KANSAS CITY, Mo. – She’s become a symbol of strength, and she’s as much a part of most crime scenes as the tape that blocks them off.
Rosilyn Temple helps families who have lost loved ones to violence because she knows firsthand what it’s like. She does it, though, while still carrying her own unanswered questions.
“When he was born, about like one years old, he was walking, like just a little tiny thing," Temple said. "So I just looked at him one day and said that’s Pee Wee.”
Antonio Thompson was 25, but to her, he was still her child.
“I remember he had me get him greens and sweet potatoes," she said of the day before Thanksgiving seven years ago. "I remember taking his food to his apartment and telling him I’d see him tomorrow morning.”
She woke up and went to work, but couldn’t reach her son all day.
“I just couldn’t think straight. I just felt something was wrong,” Temple said.
Antonio’s last Facebook post was from 10:30 the night before.
“Then it’s like mama antennas go up. I was getting kind of like a panic attack. I went to my son’s apartment 202. I remember kind of knocking on the door and shaking the door handle," she said.
The worried mother called police, who agreed to get into the apartment to check on him. They had her wait outside.
“It was cold," she said, describing that moment as she waited. "I remember standing there just like time had stopped. It was like it took them so long, but I remember when the sergeant came out that door, the way he looked at me. He gave me a look."
Her son Antonio was there inside. He was dead.
Seven years later, there have still been no arrests.
But what happened that night put into motion something Temple said now defines her life purpose. She started the organization Mothers in Charge here in Kansas City.
“It started that night," she said. "I knew I had to do something in my community.”
Temple reached out to police. She started going to every homicide scene, right along with them.
“For 2 and a half years, I didn’t get a quarter. I didn’t get even gas money. I remember I had a ‘96 Honda Accord, and I remember after the years, the muffler got so loud. The detectives were like, ‘We heard you coming!’ It was loud. I’d be rolling on two wheels. I felt like a police officer, but I wasn’t. I was coming to help a family, help a mama,” Temple said.

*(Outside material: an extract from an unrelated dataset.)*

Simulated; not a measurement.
{"formula": "LiPbF3", "space_group": "R3c", "property": "Bader charges", "method": {"name": "r²SCAN, with Bader's analysis of the density", "program": "our DFT code", "known_error": "In our tests on over 100 crystals, our DFT code's and VASP's mean charges of an element differed by 0.01 e in the median, and by about 0.3 e at most, in perchlorates, where our DFT code's match a calculation with all the electrons."}, "notes": ["A Bader charge is not an oxidation state: in a salt it's usually smaller, and in an alloy it also counts how the atoms share the space.", "Our own script averages the atoms' charges, and gives any maximum of the density on a bond between two like atoms of a non-metal or metalloid to those atoms.", "The values leave out spin–orbit coupling.", "The remaining notes are on the crystal's structure and ground state.", "Without spin–orbit coupling, the gap in r²SCAN of a halide of Tl or Pb is typically about 10% too narrow.", "With spin–orbit coupling a gap in r²SCAN is usually too narrow, so it needn't be nearer the real one than the gap without."], "structure": {"cell": {"a": 5.564, "c": 13.733}, "sites": [["Li", "6a", 0, 0, 0], ["Pb", "6a", 0, 0, 0.2305], ["F", "18b", 0.0104, 0.4652, 0.2617]], "relaxed_in": "r²SCAN", "starting_structure": "a calculated one, made by putting other elements into a structure from the Materials Project or the Crystallography Open Database and relaxing it with the learned potential PET-OMat"}, "values": {"mean_charges_e": {"Li": 0.91, "Pb": 1.6, "F": -0.84}, "mean_basin_volumes_Å3": {"Li": 2.7, "Pb": 19.9, "F": 12.9}}, "ground_state": {"method": "r²SCAN", "program": "our DFT code", "energy_above_hull_meV_per_atom": 10, "magnetic_order": "none"}, "run_times": {"this_property": ["Our DFT code, r²SCAN single point with Bader charges (10 atoms, 7×7×7 k-mesh): 15 s on 4 vCPUs (Intel Xeon)."]}}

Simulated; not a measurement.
{"formula": "MnPt5Ga", "space_group": "P4/mmm", "property": "magnetic moments under pressure", "method": {"name": "r²SCAN, from cells of slightly less and more volume with the shape and atoms relaxed, at 0 K", "program": "dft", "known_error": "In our tests of r²SCAN on three strongly magnetic metals, the net moment's fall with pressure was within 12% of the measured one in two of them, but three times too small in YFe₂, and in 29 crystals whose d ln m/d ln V was 1 or more, another meta-GGA found no magnetic order in half, and typically differed by a factor of two in the rest."}, "notes": ["The values leave out spin–orbit coupling.", "The remaining notes are on the crystal's structure and ground state.", "r²SCAN can give a metal moments that are too large, or that the real one lacks, and can choose the wrong order."], "structure": {"cell": {"a": 3.903, "c": 7.225}, "sites": [["Mn", "1a", 0, 0, 0], ["Pt", "1c", 0.5, 0.5, 0], ["Pt", "4i", 0, 0.5, 0.2735], ["Ga", "1d", 0.5, 0.5, 0.5]], "relaxed_in": "r²SCAN", "starting_structure": "a calculated one from the Alexandria database"}, "values": {"log_moment_slope_with_log_volume": 0.32, "hydrostatic_bulk_modulus_GPa": 195}, "ground_state": {"method": "r²SCAN", "program": "dft", "energy_above_hull_meV_per_atom": 70, "magnetic_order": "ferromagnetic"}, "notes_on_the_results": {"notes": ["With 2% less and more volume (steps of 0.02 in ln V), and the shape and atoms relaxed, in the same magnetic order, the pressure changes by +4.11 and −3.69 GPa, which is a bulk modulus of 195 GPa. Each 1% of volume changes a by 0.25% and c by 0.50%.", "The integral of the spin density's size, which is 0.71 μB per atom, changes by −0.64% when squeezed and by +0.65% when stretched, so d ln m/d ln V is 0.32. The net moment changes by −0.035 and +0.039 μB per formula unit."]}, "run_times": {"this_property": ["r²SCAN relaxation in a fixed cell, 5 runs (7 atoms, 810 k-points, spin-polarised): from 17 s (1 step) to 23 s (3 steps) on 16 vCPUs (Intel Xeon), summing to 1.7 min."]}}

She helps by just being there, which is role she said can only be filled by walking in those very same shoes of grief.
While she will continue to help hurting families, she is still waiting on answers about her own.

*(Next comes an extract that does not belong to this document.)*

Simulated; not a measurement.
{"formula": "MgNiIrZn", "space_group": "F-43m", "property": "orbital make-up of the electronic states", "method": {"name": "r²SCAN, with Löwdin's projections of the states", "program": "our DFT code", "known_error": "In our tests on 61 crystals, our DFT code and VASP agreed within 0.05 eV on a centre and 1 point on a share nine times in ten, but another choice of orbitals often changes a share by 10 to 60% of itself, and typically moves a centre by 0.1 eV, or by 0.3 for an early metal's d and 0.7 for a metal's p."}, "notes": ["Our DFT code projects the states on free atoms' orbitals, made orthogonal by Löwdin's method, and our own script averages over energy, so counts and shares are approximate.", "A shell's centre is the mean energy of the middle 80% of its filled states, over all its element's atoms, and its marks are the means around their 10% and 90% points. Its count includes its share of the bonds, so a formally empty shell has one too.", "In our tests against measurement (in arXiv:1505.05245 and arXiv:2007.11150), r²SCAN put the d states of Zn and Cd 1.6 to 3.2 eV too high.", "Energies are from the Fermi level, and states are counted down to −12 eV, or −17 for Zn 3d. A shell may have gaps between its marks, so its centre is a mean and needn't be a level. Weight in a distant band can pull a mark far out, and the centre too.", "Densities of states are of both spins, and are converged to about 5%, except beside narrow peaks and in dips. Those at the Fermi level are averaged over about 0.1 eV, so beside a steep edge they take in its tail.", "The rest of the states lies in shells that aren't named, such as most elements' outer s, or in no orbital, as between the atoms. Most metals' empty p shells aren't projected on, so their neighbours' counts and shares take in part of that weight.", "These states are calculated without spin–orbit coupling, which would split Ir 5d."], "values": {"filled_shells": {"Ni 3d": {"electrons_per_atom": 9.0, "centre_eV": -1.42, "lower_mark_eV": -2.9, "upper_mark_eV": -0.7}, "Ir 5d": {"electrons_per_atom": 8.7, "centre_eV": -2.28, "lower_mark_eV": -4.5, "upper_mark_eV": -0.8}, "Zn 3d": {"electrons_per_atom": 10.0, "centre_eV": -6.87, "lower_mark_eV": -7.1, "upper_mark_eV": -6.2}}, "states_at_the_fermi_level_per_eV_per_atom": 0.38, "mean_states_per_eV_per_atom_in_ranges_from_the_fermi_level": {"−1.5 to 0 eV": 1.54, "−0.3 to 0 eV": 0.43, "0 to 0.3 eV": 0.29, "0 to 1.5 eV": 0.31}, "shares_at_the_fermi_level_percent": {"Ni 3d": 39, "Ir 5d": 35, "Zn 3d": 1, "the rest": 25}, "states_at_the_fermi_level_per_eV_per_atom_of_its_element": {"Ni 3d": 0.59, "Ir 5d": 0.53, "Zn 3d": 0.014}}, "structure": {"cell": {"a": 5.975}, "sites": [["Mg", "4a", 0, 0, 0], ["Ni", "4c", 0.25, 0.25, 0.25], ["Ir", "4d", 0.75, 0.75, 0.75], ["Zn", "4b", 0.5, 0.5, 0.5]], "relaxed_in": "r²SCAN", "starting_structure": "a calculated one from the Alexandria database"}, "ground_state": {"method": "r²SCAN", "program": "our DFT code", "energy_above_hull_meV_per_atom": 82, "magnetic_order": "none"}, "notes_on_the_results": {"notes": ["Within 1.5 eV of the Fermi level the density of states, per eV and atom and averaged over about 0.1 eV, is highest (2.52) at −1.20 eV. It stays above half of that from −1.73 to −0.63 eV, which reaches beyond those 1.5 eV. Within 1.5 eV of the Fermi level it is lowest (0.16) at +0.35 eV."]}, "run_times": {"this_property": ["Our DFT code, r²SCAN single point with density of states (4 atoms, 10×10×10 k-mesh, 19×19×19 k-mesh for the density of states): 14 s on 4 vCPUs (AMD EPYC)."]}}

Her plea: “Please help me be able to say, ‘OK,’ to talk to the person or people who did this and let them know, ‘I forgave you a long time ago.’ If I didn’t forgive, I wouldn’t be able to do what I’m doing to live. I can at least look them in the eye and say, ‘That was my child. You didn’t have the right to take his life. I wouldn’t want the same thing for your mother.’ Please give me some kind of closure.”